O.K, I know that means I'm six months out but for context I was still seething after yesterday's treatment by my so-called savings provider (see yesterday's blip) and I'd just read a review of a wonderful sounding book about a hare so I just combined them for a blip title!
The little card you can see in my image came with one of my brother's camera magazines and was about how to shoot wildlife but unfortunately by the time I came across it all the instructions had been worn away.
I didn't have access to a wild hare or its natural habitat of open farmland or woodland edges so I had to suffice with the little card, which caught the late afternoon sun perfectly, ensconced in an abandoned slipper next to an old dish cloth and a drinks tray loitering on top of our garden storage box - surely the perfect environment for some wildlife photography!
The review I referred to earlier was for a book called Raising Hare by Chloe Dalton. When lockdown led busy professional Chloe to leave the city and return to the countryside of her childhood, she never expected to find herself a custodian of a newly born hare, a leveret.
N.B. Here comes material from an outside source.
# Properties predicted by machine learning (not first-principles results)

We ran ML-r2SCAN on a neutral W vacancy defect (VW) in tetragonal WFe2Ir (space group P4/mmm) (W-rich growth conditions) and found that its formation energy is 1.9 eV.

We ran ML-r2SCAN on monoclinic TiNbO3N (space group P21) and found that its hole mass is 2.1 m_e.

When germanium-tellurium-sulfur glass (42 at.% Ge, 39 at.% Te and 19 at.% S) is calculated with ML-r2SCAN+rVV10 (remark: a learned potential made the glass), the density is 4.8 g/cm³.

We ran ML-r2SCAN+rVV10 with HSE06 band edges on P4/nmm SrHBr(001) on P41212 SiO2(101) and found that its valence offset (film less substrate) is 2.5 eV.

Yet when she finds the creature abandoned, alone and no bigger than her palm, she is compelled to give it a chance of survival.
She has to bottle feed it to keep it alive but it will go on to live under her roof, lollop around her bedroom at night  drumming on her duvet cover when it wants attention and two years later still run from the field when she calls it and snooze in her house for hours before it goes on to give birth to leverets of its own in her study.
It's the study of an almost improbable bond of trust and the author's intention is to show that it reminds us that the most beautiful experiences, inspiring the most hope, arise when we least expect them. It sounds completely fascinating and I'll definitely be adding it to my ever growing reading pile.